This one is not challenging the law based on Second Amendment grounds, but rather based on the Supremacy Clause, and the Federal Aviation Administration Authorization Act (FAAAAAAAAAAA, or something like that, for short). How likely is success?
In February 2008, a unanimous United States Supreme Court struck down Maine’s directly analogous law regarding the delivery of cigarettes to Maine in Rowe v. New Hampshire Motor Transport. Rowe made clear that a state cannot interfere with a carrier’s rates, routes, or services, because Congress made an important decision to protect common carriers from a patchwork of state and local regulations burdening interstate commerce when it enacted the Federal Aviation Administration Authorization Act (FAAAA). The FAAAA specifically prohibits state and local governments from interfering with common carriers’ rates, routes, or services.
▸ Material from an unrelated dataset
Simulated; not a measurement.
{"formula": "Ba2Au4SnGe3", "space_group": "P-4m2", "property": "electric field gradients and quadrupole couplings", "method": {"name": "r²SCAN", "program": "dft", "known_error": "In our tests on 74 crystals, 83 quadrupole couplings of various elements lay typically 10% from the measured ones, and within 25% four times in five, though small ones can be far off."}, "notes": ["Spin–orbit coupling is left out, which can move the gradients at and beside Au and Sn. In our tests it moved some heavy elements' by next to nothing, and Bi's in Bi₂Se₃ by over half."], "caution": "Some of these results are doubtful; see the notes after them.", "values": {"sites": null}, "structure": {"cell": {"a": 4.657, "c": 10.897}, "sites": [["Ba", "2g", 0, 0.5, 0.2409], ["Au", "1a", 0, 0, 0], ["Au", "1b", 0.5, 0.5, 0], ["Au", "2g", 0, 0.5, 0.6382], ["Sn", "1c", 0.5, 0.5, 0.5], ["Ge", "1d", 0, 0, 0.5], ["Ge", "2g", 0, 0.5, 0.8782]], "relaxed_in": "r²SCAN", "starting_structure": "a calculated one from the Alexandria database"}, "ground_state": {"method": "r²SCAN", "program": "dft", "energy_above_hull_meV_per_atom": 15, "magnetic_order": "none"}, "notes_on_the_results": {"notes": ["The gradients are for atoms at rest. Vzz is the tensor's principal value of largest size, in 10²¹ V/m², and η its asymmetry. C_Q is the size of eQVzz/h, for ¹⁹⁷Au, which has spin 3/2 and Q = +547 mb (Stone, IAEA, INDC(NDS)-0833, 2021). A site's number counts its element's sites in the structure's order. None is given as a value, since a gradient at Au didn't settle.", "At Au1, Vzz = −1.15 along c and η = 0, so ¹⁹⁷Au has C_Q = 15.1 MHz and its NQR line at 7.57 MHz. A coarser mesh of k-points changes it by 9%.", "The gradient at Au2 didn't settle, since its Vzz of about −0.54 changes by 0.24 on a coarser mesh of k-points.", "At Au3, Vzz = +6.14 at right angles to c and η = 0.84, so ¹⁹⁷Au has C_Q = 81.2 MHz and its NQR line at 45.1 MHz.", "By Löwdin's projections, Au1's d orbitals hold 9.61 electrons, and dxy + dx²−y² − (dxz + dyz)/2 − dz² is +0.01, with z along the axis of Vzz; Au3's d orbitals hold 9.58 electrons, and dxy + dx²−y² − (dxz + dyz)/2 − dz² is −0.01, with z along the axis of Vzz. These counts move charge from anions to cations, so they compare only between sites with like neighbours, and to about 0.03 electron. A positive imbalance makes Vzz more positive, but uneven p orbitals, which aren't counted, often outweigh it.", "Vzz at other sites: Ba +3.15, Sn −14.5, Ge1 −8.16, Ge2 +1.55.", "At another element's site that isn't called unsure, a coarser mesh of k-points may change the gradient by up to a quarter, or by 0.04 × 10²¹ V/m² where it is small."]}, "run_times": {"this_property": ["r²SCAN single point with electric field gradients (10 atoms, 1,620 k-points, 800 eV cutoff): 1.9 min on 16 vCPUs (AMD EPYC).", "r²SCAN single point with electric field gradients (10 atoms, 768 k-points, 800 eV cutoff): 2.5 min on 4 vCPUs (AMD EPYC).", "r²SCAN single point (10 atoms, 384 k-points): 49 s on 4 vCPUs (AMD EPYC).", "Together these used 45 vCPU-minutes."]}}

It would seem very likely, in this case, that this part of the California law is a violation of the FAAAA. But the state could still criminalize the receiving of ammunition via common carrier that the state considers to be a regulated product. The issue here would only be that the requirements that California imposes on Common Carriers is unconstitutional.
You can find the complaint here. I am happy to see the Owner-Operator Independent Drivers Association, Inc on this lawsuit. It’s always seemed to me that it was a natural alliance. Truck drivers spend time traveling, often in seedy locations. Their need for personal protection is acute, and they are inhibited by the patchwork of onerous firearms regulations from exercising their rights.
I should also note that this will at least allow Californians to get some ammunition. The logical move, in the facts of this California ammunition law, is for Common Carriers to refuse to ship ammunition to anyone in California, rather than trying to sort out the good, bad and the ugly.